*** SOURCE TEXT ***

Re: CSV2RDF and R2RML from Ivan Herman on 2014-02-21 (public-csv-wg@w3.org from February 2014)

From: Ivan Herman <ivan@w3.org>
Date: Fri, 21 Feb 2014 10:05:54 +0100
To: Gregg Kellogg <gregg@greggkellogg.net>
CC: Andy Seaborne <andy@apache.org>, Juan Sequeda <juanfederico@gmail.com>, "public-csv-wg@w3.org" <public-csv-wg@w3.org>
Message-ID: <530716F2.40001@w3.org>
Gregg,

see below


Gregg Kellogg wrote:
>>>
>> You will have to explain this. Is this something that JSON-LD already has (and then I missed it) or is it something you just created?
> 
> JSON-LD has the concept of frames, in the context of a not-completed spec [1]. The purpose of framing is to take a JSON-LD document, which is flattened, and re-create a structured JSON-LD document based on the framing instructions. In the example above, we define a frame with a single changed relationship. without the clutter, it's like the following:
> 
> {
>   "@type": "ex:SalesRegion",
>   "Sales Region": null,
>   "ex:period": {
>     "@type": "ex:SalesPeriod",
>     "Quarter": null,
>     "Sales": null
>   }
> }
> 
> This defines a type on the outer node definition, and relates it to the inner node definition using a made up ex:period property, giving both node definitions types, but that's not strictly necessary.
> 
> The notion is, that when processing a row from a CSV, I map column values to instances of this frame, substituting the column values where the "null" values exist. Nominally, I'd need a way to either map Sales Region to a unique identifier (say BNode ID), or describe the Sales Region property as being unique. This doesn't exist, either in  JSON-LD framing, or in my existing proposal, but we might see a way where a templating system could be used to create IRIs or BNode identifiers through suitable substitution of column values.

*** End of SOURCE TEXT ***

**WORK ITEM A:**
List every e-mail address that appears in the message about CSV2RDF and R2RML, giving each one once and leaving out the Message-ID.
**WORK ITEM B:**
Using the message about CSV2RDF and R2RML, answer these short questions:
(i) On what date and at what time was it sent, including the UTC offset?
(ii) What is the "@type" of the outer node in the frame?
(iii) Which values in the frame are replaced by column values when a row from a CSV is processed?

*** EXERCISE DATA ***

{"N11": [7.08, 7.39, 10.04], "N14": [7.18, 0.72, 0.91], "N16": [6.25, 11.54, 5.7], "O30": [5.94, 5.8, 7.92], "O33": [7.8, 2.12, 4.67], "O35": [5.81, 0.93, 3.16], "O52": [1.47, 0.68, 7.72], "O53": [5.92, 8.45, 7.87], "O57": [8.07, 11.23, 3.36], "O59": [8.14, 9.88, 7.49], "O67": [5.99, 11.2, 8.25], "Si80": [8.21, 10.98, 1.69], "Si93": [5.67, 0.29, 1.62], "Si100": [6.56, 9.85, 7.54], "Si102": [7.15, 0.79, 4.02], "Si104": [6.75, 7.12, 8.4], "N111": [6.43, 10.33, 5.81]}}, {"charge": "0", "unpaired_electrons": 1, "carriers": "on or beside the defect", "lowest_of_the_charges_tried_at_fermi_levels": "above 0.64 eV and below 1.94 eV", "formation_energy_in_hse06_ev": 2.27, "formation_energy_in_r2scan_ev": 2.14, "bonds_of_the_added_N": "N at 1.38, Si at 1.77, Si at 1.78 Å", "N_atoms_that_moved_over_1.2_angstrom_and_may_have_moved_the_defect": 1, "new_bonds_between_anions": ["N16–N111 at 1.38 Å"], "atoms_with_most_spin": [{"atom": "N16", "spin": 0.58, "from_the_added_atom_angstrom": 1.4, "bonds": "N at 1.38, Si at 1.72 Å"}, {"atom": "N111", "spin": 0.32}], "other_minima": [{"uncorrected_energy_over_this_in_hse06_ev": 0.19, "unpaired_electrons": 1}], "unpaired_electrons_tried_in_either_method": [1, 3], "starts": {"HSE06": 2, "r²SCAN": 27}, "largest_force_ev_per_angstrom": 0.036, "relaxed_positions_of_atoms_that_moved_over_0.15_angstrom": {"N14": [7.21, 0.7, 0.92], "N16": [5.41, 11.89, 5.81], "O35": [5.86, 0.81, 3.19], "O51": [4.72, 2.72, 9.98], "O55": [4.13, 1.58, 7.77], "O57": [8.07, 11.12, 3.37], "O67": [6.08, 11.24, 8.22], "Si72": [5.56, 1.11, 7.26], "Si86": [3.73, 2.82, 8.73], "Si93": [5.71, 0.28, 1.65], "Si102": [7.07, 0.48, 4.21], "N111": [6.33, 10.88, 5.66]}}, {"charge": "−1", "unpaired_electrons": 0, "carriers": "on or beside the defect", "lowest_of_the_charges_tried_at_fermi_levels": "above 1.94 eV and below 3.04 eV", "formation_energy_in_hse06_ev": 4.21, "formation_energy_in_r2scan_ev": 3.3, "correction_included_in_hse06_ev": 0.2, "bonds_of_the_added_N": "N at 1.54, Si at 1.73, Si at 1.80 Å", "N_atoms_that_moved_over_1.2_angstrom_and_may_have_moved_the_defect": 2, "new_bonds_between_anions": ["N16–N111 at 1.54 Å"], "unpaired_electrons_tried_in_either_method": [0, 2], "starts": {"HSE06": 2, "r²SCAN": 25}, "largest_force_ev_per_angstrom": 0.019, "relaxed_positions_of_atoms_that_moved_over_0.15_angstrom": {"N1": [10.16, 8.51, 7.95], "N2": [9.97, 11.28, 1.34], "N12": [4.5, 1.03, 0.74], "N13": [8.08, 6.78, 7.49], "N14": [7.36, 0.71, 1.07], "N15": [5.4, 9.95, 1.89], "N16": [4.88, 11.85, 5.62], "N17": [2.11, 2.75, 9.35], "N19": [0.91, 7.03, 7.65], "O21": [4.17, 5.79, 5.77], "O27": [6.41, 2.24, 7.05], "O28": [11.28, 8.07, 5.49], "O30": [5.77, 6.0, 7.9], "O31": [3.44, 6.95, 8.02], "O32": [10.34, 11.14, 7.74], "O33": [7.59, 1.91, 4.76], "O34": [1.06, 9.78, 7.11], "O35": [5.75, 0.77, 3.17], "O36": [5.72, 3.77, 5.03], "O37": [8.07, 4.19, 6.17], "O38": [3.43, 10.88, 3.33], "O39": [1.32, 0.36, 1.25], "O42": [2.38, 0.12, 10.01], "O45": [11.08, 2.38, 1.03], "O47": [1.8, 4.17, 3.09], "O50": [0.34, 10.09, 10.94], "O51": [4.76, 3.0, 9.81], "O52": [1.36, 0.85, 7.71], "O53": [6.01, 8.62, 7.45], "O54": [3.93, 2.47, 3.3], "O55": [3.91, 1.72, 7.66], "O57": [8.13, 11.13, 3.52], "O58": [0.72, 2.94, 5.11], "O59": [7.99, 10.18, 7.57], "O60": [7.85, 9.55, 1.34], "O61": [0.21, 0.3, 5.41], "O62": [3.76, 4.29, 7.8], "O64": [9.34, 10.29, 9.94], "O67": [5.61, 11.21, 8.06], "O68": [11.57, 1.25, 3.28], "O70": [2.54, 1.1, 4.72], "Si71": [0.99, 1.42, 4.58], "Si72": [5.23, 1.09, 7.04], "Si73": [3.37, 3.85, 2.64], "Si74": [6.97, 3.04, 5.76], "Si80": [8.37, 10.99, 1.87], "Si83": [9.4, 9.99, 8.33], "Si86": [3.67, 2.94, 8.66], "Si87": [10.5, 10.99, 10.85], "Si91": [0.37, 11.24, 7.05], "Si93": [5.73, 0.27, 1.49], "Si95": [8.62, 5.7, 6.33], "Si96": [0.18, 8.45, 7.0], "Si97": [4.01, 0.88, 3.97], "Si100": [6.44, 10.16, 7.14], "Si101": [4.28, 5.75, 7.38], "Si102": [7.04, 0.47, 4.21], "Si106": [1.68, 10.63, 0.34], "Si110": [11.35, 0.94, 1.74], "N111": [6.13, 10.95, 5.56]}}, {"charge": "−2", "unpaired_electrons": 1, "carriers": "on or beside the defect", "lowest_of_the_charges_tried_at_fermi_levels": "above 3.04 eV", "formation_energy_in_hse06_ev": 7.25, "formation_energy_in_r2scan_ev": 5.46, "correction_included_in_hse06_ev": 1.04, "bonds_of_the_added_N": "Si at 1.70, Si at 1.73 Å", "N_atoms_that_moved_over_1.2_angstrom_and_may_have_moved_the_defect": 2, "atoms_with_most_spin": [{"atom": "N111", "spin": 0.77}, {"atom": "N16", "spin": 0.16, "from_the_added_atom_angstrom": 2.4, "bonds": "Si at 1.67, Si at 1.73, Si at 1.96 Å"}], "unpaired_electrons_tried_in_either_method": [1], "starts": {"HSE06": 1, "r²SCAN": 25}, "largest_force_ev_per_angstrom": 0.024, "relaxed_positions_of_atoms_that_moved_over_0.15_angstrom": {"N1": [10.19, 8.44, 8.0], "N2": [9.94, 11.31, 1.39], "N12": [4.48, 1.02, 0.65], "N13": [8.09, 6.73, 7.5], "N14": [7.33, 0.7, 0.96], "N15": [5.39, 9.94, 1.83], "N16": [5.0, 12.22, 5.39], "N17": [2.12, 2.71, 9.32], "N19": [0.95, 7.02, 7.61], "O21": [4.17, 5.79, 5.77], "O27": [6.39, 2.27, 7.08], "O28": [11.25, 8.07, 5.5], "O30": [5.78, 5.89, 7.91], "O31": [3.48, 6.9, 8.03], "O32": [10.27, 11.07, 7.76], "O33": [7.56, 1.86, 4.79], "O34": [1.02, 9.78, 7.08], "O35": [5.69, 0.77, 3.05], "O36": [5.73, 3.79, 5.01], "O37": [8.07, 4.16, 6.14], "O38": [3.41, 10.9, 3.31], "O39": [1.3, 0.39, 1.29], "O42": [2.35, 0.11, 10.04], "O45": [11.07, 2.4, 1.04], "O47": [1.75, 4.22, 3.03], "O50": [0.34, 10.1, 11.03], "O51": [4.75, 3.03, 9.78], "O52": [1.3, 0.82, 7.74], "O53": [5.96, 8.49, 7.49], "O54": [3.85, 2.52, 3.22], "O55": [3.93, 1.62, 7.66], "O57": [7.97, 11.23, 3.49], "O58": [0.73, 2.97, 5.1], "O59": [7.93, 9.98, 7.92], "O60": [7.86, 9.57, 1.35], "O61": [0.15, 0.36, 5.45], "O62": [3.73, 4.23, 7.74], "O64": [9.4, 10.22, 10.04], "O67": [5.58, 11.13, 7.84], "O68": [11.51, 1.29, 3.3], "O70": [2.49, 1.08, 4.65], "Si71": [0.95, 1.44, 4.58], "Si72": [5.24, 1.08, 6.89], "Si73": [3.33, 3.9, 2.59], "Si74": [6.95, 3.0, 5.74], "Si80": [8.3, 11.04, 1.91], "Si83": [9.41, 9.9, 8.45], "Si86": [3.69, 2.88, 8.61], "Si87": [10.5, 10.98, 10.94], "Si88": [9.58, 6.87, 8.34], "Si91": [0.3, 11.23, 7.06], "Si92": [4.73, 2.58, 0.23], "Si93": [5.71, 0.27, 1.42], "Si94": [3.78, 9.64, 2.36], "Si95": [8.62, 5.66, 6.32], "Si96": [0.17, 8.43, 7.0], "Si97": [4.0, 0.95, 3.91], "Si100": [6.51, 9.99, 7.14], "Si101": [4.3, 5.69, 7.37], "Si102": [6.78, 0.43, 4.34], "Si104": [6.67, 7.22, 8.25], "Si106": [1.68, 10.65, 0.39], "Si110": [11.32, 0.96, 1.77], "N111": [6.65, 10.44, 5.51]}}], "notes_on_the_results": {"warnings": ["HSE06 often shares a hole between two O in silica, as at five of our six sites of Al there, where spin resonance finds it on one."]}}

*** End of EXERCISE DATA ***

**WRITTEN RESPONSE A:**
- public-csv-wg@w3.org
- ivan@w3.org
- gregg@greggkellogg.net
- andy@apache.org
- juanfederico@gmail.com

**WRITTEN RESPONSE B:**
(i) Fri, 21 Feb 2014 10:05:54 +0100
(ii) "ex:SalesRegion"
(iii) The "null" values